At scale and over time key principles for the Data Warehouse, because content designers are interested in:

  1. Metrics for each content item that is or have been live in GOV.UK (around 550K)
  2. Trends of each of the metrics over time

To explain in detail why over time is important, let us explore three simple examples.

Example 1: Number of Content Items published by an organization

Departments are content owners; this means that they are responsible for publishing, updating and archiving/retiring their content daily. Diligent management of content implies a steady pace of updates and publications while keeping the total number of content items in a sensible number.

For example, if an organization is publishing at a very high rate for an extended period of time, it could be a signal that they need to improve the way they archive or retire existing content.

To get these insights about content publication we can't focus on metrics for a single day, we need to understand how those metrics evolved over time.

Let's explore the example:

  • Content Items published by an organization in one day

We have two organizations: A and B. In the last day, Organisation A has 550 live Content Items and Organisation B has 400.

With this information, it is hard to see if those organizations are effectively managing their content because we only have a data points for a single day.

without metrics over time

  • Content Items published by an organization over time*

If we track the number of content items over time, then we might observe that Organisation A is decreasing the number of Content Items daily, and Organisation B has created too many content items in the last year.

We can conclude that organization b would need to take action to improve the way they manage content over time: they can make an informed decision based on data about the way they manage content.

with metrics over time

Example 2: Enforcing good practices

Data is not only to help departments to manage their content over time; it can also help to provide evidence about compliance to best practices and guidelines.

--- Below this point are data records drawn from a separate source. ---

Calculated properties

## reaction Ir(CH2CHCH2)(CO)3* + O* → Ir(CH2CHCH2)(CO)2* + CO2* on the Ir(111) surface
harmonic transition-state theory on optB88-vdW//rev-vdW-DF2 results
remark: the same calculation in rev-vdW-DF2 missed its lab check on barriers; a bond is so stretched that an adsorbate may be little more than its pieces; a ligand is bound by another atom than usual; a lower path, on which other bonds change too, may exist; only an estimate, as no saddle converged; further bonds break past the saddle
log10 k_fwd (s⁻¹ per site, unit coverages) at 200 °C: 1.2
log10 k_fwd (s⁻¹ per site, unit coverages) at 300 °C: 3.2
log10 k_fwd (s⁻¹ per site, unit coverages) at 400 °C: 4.6

## Si(100) (2×1) surface with two H per dimer, one on each dimer atom, reaction Si-H* + MoCl5 → Si-Cl* + MoHCl4 (ligand's swap with surface hydrogen), 1.18 nm² cell
transition-state theory on HSE06-D3(BJ)//r2SCAN+rVV10 results
remark: not checked against measurements
log rate (base 10, s⁻¹ per free site) with the gas at 1 Torr as the initial state, at 200 °C: 2.6
log rate (base 10, s⁻¹ per free site) with the gas at 1 Torr as the initial state, at 300 °C: 2.2
log rate (base 10, s⁻¹ per free site) with the gas at 1 Torr as the initial state, at 400 °C: 1.9
log10 of the rate constant in s⁻¹ from the adsorbed state at 100 °C: 2.8
log10 of the rate constant in s⁻¹ from the adsorbed state at 200 °C: 4.8
log10 of the rate constant in s⁻¹ from the adsorbed state at 300 °C: 6.1

## amorphous form of InGaZnO4, Ga atom (bonded to 4 O; 3.57 Å from the defect) at interstitial H (charge -1; as a hydroxyl; nearest metals In at 2.6 Å, Zn at 2.6 Å, Ga at 2.7 Å, Ga at 2.8 Å and In at 3.0 Å)
HSE06 on r2SCAN geometries results
remark: such values missed their lab check; a learned potential made the glass; metals trap two of the electrons, and in HSE06 such forms are almost never as stable as charge +1; includes a lasting rearrangement of the glass
C_Q(⁷¹Ga): -14.0 MHz

## 2H-WSe2 in P63/mmc, substitutional Mg impurity at the W site
r2SCAN+rVV10 with HSE06 band edges results
zero-phonon line for hole capture in charge state -2: 1.07 eV
reorganisation energy λ for hole capture by a centre of charge -2: 0.04 eV
free-to-bound emission linewidth at 300 K (hole capture in charge state -2): 0.11 eV

## gaseous ZrF4(OMe2), name: (dimethyl ether)tetrafluorozirconium
PBE0-D3(BJ)//ωB97X-D3(BJ) results
remark: not checked against measurements; the ion is at best metastable; a dipole-bound anion wouldn't show in this basis
EA (adiabatic): -0.08 eV

## vapor-phase ligand metathesis of TiI4 with SiH2Cl2 giving TiClI3 and SiH2ClI
transition-state theory with Eckart tunneling on ωB97M-V//ωB97X-D3(BJ) results
remark: not checked against measurements
high-pressure-limit log₁₀(reaction efficiency per collision) at 100 °C: -19.9
high-pressure-limit log₁₀(reaction efficiency per collision) at 200 °C: -16.8
high-pressure-limit log₁₀(reaction efficiency per collision) at 300 °C: -14.7
high-pressure-limit log₁₀(reaction efficiency per collision) at 400 °C: -13.2

## the reaction SiFI3* → SiFI2* + I* on Si-terminated NiSi2(111)
rev-vdW-DF2 results
remark: this method missed its lab check; the saddle is mainly another motion than the bond's breaking
Ea from the adsorbed reactant: 0.21 eV
transition-state energy referenced to the vapor-phase reactant: -0.46 eV

## first intermediate in the aqueous cleavage of the Si-Si bond of SiH2(SiH3)-SiH3 (a cluster model of silicon) by F⁻, 3 further explicit waters, etchant at 1 mol/L, associative path; at this point: adduct
ωB97M-V/SMD//B3LYP-D4 results
Wiberg bond order between the central Si and the leaving Si: 0.96
central Si atomic charge (IAO): 0.47 e
charge of the departing Si atom in the intrinsic atomic orbital basis: 0.34 e
WBI(Si–F, new bond): 0.25

## gas-phase dissociative ionization e⁻ + Ti(NMe2)(OH)2 → Ti(NMe2)(OH) + OH⁺ + 2 e⁻
B2GP-PLYP-D3(BJ)//ωB97X-D3(BJ) results
remark: not checked against measurements
thermochemical reaction threshold ΔE(0 K): 18.24 eV

## gaseous Ir(NH2)3, name: triamidoiridium
ωB97M-V//ωB97X-D3(BJ) results
cation energy change on optimisation from the neutral molecule's geometry: -0.01 eV

## aqueous equilibrium [Ni(SO4)(H2O)5] + SO4²⁻ ⇌ [Ni(SO4)2(H2O)4]²⁻ + H2O, ligand, in any protonation state: sulfate
LC-ωPBE-D3(BJ)/SMD//B3LYP-D4 with no outer waters results
remark: the same calculation in ωB97M-V/SMD missed its lab check; the method's mean absolute error on like measurements is 8.8 log units
lg K for complex formation at 25 °C: 7.2

## OH-terminated amorphous SiO2 (4.1 OH nm⁻²), HfCl4 adsorbed on a full inhibitor layer of 2,2,6,6-tetramethyl-3,5-heptanedione (enol) (bound by Hthd + OH* → C11H19O2* + H2O; 1.4 per nm²), less one molecule per cell,, 1.45 nm² cell
ωB97M-V//r2SCAN+rVV10 results
remark: not checked against measurements; one patch of a glass that a learned potential made; the slab has a lower form
molecular ΔE_ads (negative for binding): -1.57 eV

## gas-phase dissociative ionization e⁻ + TiCpF → TiF + Cp⁺ + 2 e⁻
ωB97M-V//ωB97X-D3(BJ) results
remark: not checked against measurements; unsure, as CCSD(T) disagrees
thermochemical reaction threshold ΔE(0 K): 12.71 eV

## InGaZnO4 (space group R3m) doped with 3.1×10²¹ cm⁻³ W on 25% of the Ga sites, crystal with Ga and Zn in separate layers, periodic array of neutral dopants, at the undoped r2SCAN lattice, site symmetry m
r²SCAN results
remark: not checked against measurements; another form is close in energy, and other methods may prefer it
mean linear eigenstrain of the cell: 0.873 %
stress-free strain along c: 0.620 %
strain ⊥ c expected on cell optimisation: 1.000 %
fractional lattice constant change divided by dopant number density: 2.85 Å³
calculated lattice-strain component of ΔEg upon doping: -0.095 eV

## bare Mo(110), Hf atom (bonded to 4 Cl, and to 4 Mo of the surface) of intact adsorbed HfCl4, coverage 0.89 per nm²
PBEsol ΔSCF on r2SCAN+rVV10 geometries results
remark: its lab check passed, but had no case like this; its calibration, in a metal, may not carry over; less sure for a transition metal in a compound
EB(Hf 4f7/2) (EF = 0, calibrated to one experimental line): 15.07 eV

## gaseous AlMe2(SMe)
PBE0-D3(BJ) results
Al-L bond length (L bound through C): 1.948 Å
Al-L bond length (L bound through S): 2.186 Å
IAO atomic charge at the Al center: 1.01 e
q_Bader(Al), central atom: 2.27 e

## γ-AgMgSb, r2SCAN structure
HSE results
remark: without dispersion, so weakly bound layers or chains may lie too far apart
ballistic conductance per unit area across the (001) plane: 0.139 ×10¹⁵ S/m²
ballistic conductance per unit area across the (110) plane: 0.143 ×10¹⁵ S/m²
ballistic conductance per unit area across the (111) plane: 0.144 ×10¹⁵ S/m²

## ZrO2 + 3.12 at.% Mg (cation basis), orthorhombic Pbca, antipolar, with 1.56% of O sites empty to balance the dopant charge, clamped to the polar phase's (001) plane at +1% biaxial strain, in its own lowest orientation, one quasi-random Zr31MgO63 cell
r2SCAN+rVV10 results
cell volume per cation: 33.92 Å³
σin-plane, mean (+ tensile, − compressive): 2.9 GPa

## Rh in Fm-3m, substitutional Mg on the Rh site at the 1/2⟨110⟩ 60° dislocation, Burgers vector 1/2⟨110⟩, line along ⟨110⟩, glide plane (111), one defect per 8.0 Å of line
GGA-PBEsol results
bulk value of the shortest Mg bond length: 2.68 Å
Löwdin atomic charge on Mg (bulk): 1.16 e

## Sn-substituted GaAs (F-43m, 1.56% Sn occupancy on the Ga site, 3.4×10²⁰ cm⁻³), periodic array of neutral dopants, at the undoped r2SCAN lattice, no spin-orbit coupling
TASK on r2SCAN geometries results
remark: not checked against measurements
change in VBM energy due to doping, with the host atom cores as reference: -0.019 eV
VBM spectral weight: 100 %
Sn character of the VBM: 0.3 %
doping-induced conduction band edge shift (aligned at the host cores): -0.067 eV
band-unfolding weight of the CBM state: 88 %
Sn-projected weight of the conduction-band edge: 4.5 %

## Ag substituting for one Si atom at a depth of 0.6 Å in Co/Si-terminated CoSi(100), Ag relaxes off the site
r2SCAN+rVV10 on rescaled rev-vdW-DF2 geometries results
remark: the same calculation in rev-vdW-DF2 missed its lab check on pure metals; the slab may have a lower magnetic state
segregation energy relative to the equivalent site 4.4 Å below the surface (negative if this site is favored): -1.13 eV

## reaction Ru(PhEt)(chd)* → Ru(chd)* + PhEt* on Ru(0001), PhEt: ethylbenzene, chd: 1,3-cyclohexadiene
r2SCAN+rVV10//rev-vdW-DF2 results
remark: the same calculation in rev-vdW-DF2 missed its lab check; the path may rise further; only an estimate, as no saddle converged
Ea from the adsorbed reactant: 1.47 eV
transition-state energy referenced to the vapor-phase reactant: -0.92 eV

## cubic zinc-blende Ga0.75Sc0.25N with 4.17% of the cations substituted by B, stress-free, one quasi-random Ga34Sc12B2N48 cell
LDA results
remark: not checked against measurements
a-axis length: 4.506 Å

## clean TiN(100) surface, ordered monolayer of the phosphonic acid C8H19O3P (R-PO(OH)2 → RPO3H* + ½ H2, R = octyl), 3.2 molecules per nm², 2 per cell
BEEF-vdW on rev-vdW-DF2 geometries results
remark: not checked against measurements
ΔE_rxn per molecule (vs uncoated surface + gas, negative if favourable): -3.11 eV
substrate workfunction (WF) before SAM deposition: 3.14 eV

For example, we discourage departments from publishing content in PDF format. There are many reasons for it, but having some metrics to prove that PDFs are not benefitial for users, would make it easier for departments to fully comply with GOV.UK guidelines.

In the following example, we can see how there is a relationship between the number of PDFs published by Organisation A and the satisfaction score.

enforcing good practices

Example 3: Predictions

User interactions with content on GOV.UK can sometimes follow seasonal patterns. If on a particular week or month of the year a set of pages receive a spike on the number of visits, it is possible those pages will receive a similar number of visits the following year during the same period.

Let's explore the following example:

As per the spike of visits in June last year, it is very likely that Organisation A expects a spike in page views for a content item, so they might consider reviewing in advance the content, so it is accurate and up to date.

predictions

Why a Data Warehouse

Considerations for building a new application

Before building a new application, we explored if the existing set of applications and data sources were good enough to fulfill our mission goals.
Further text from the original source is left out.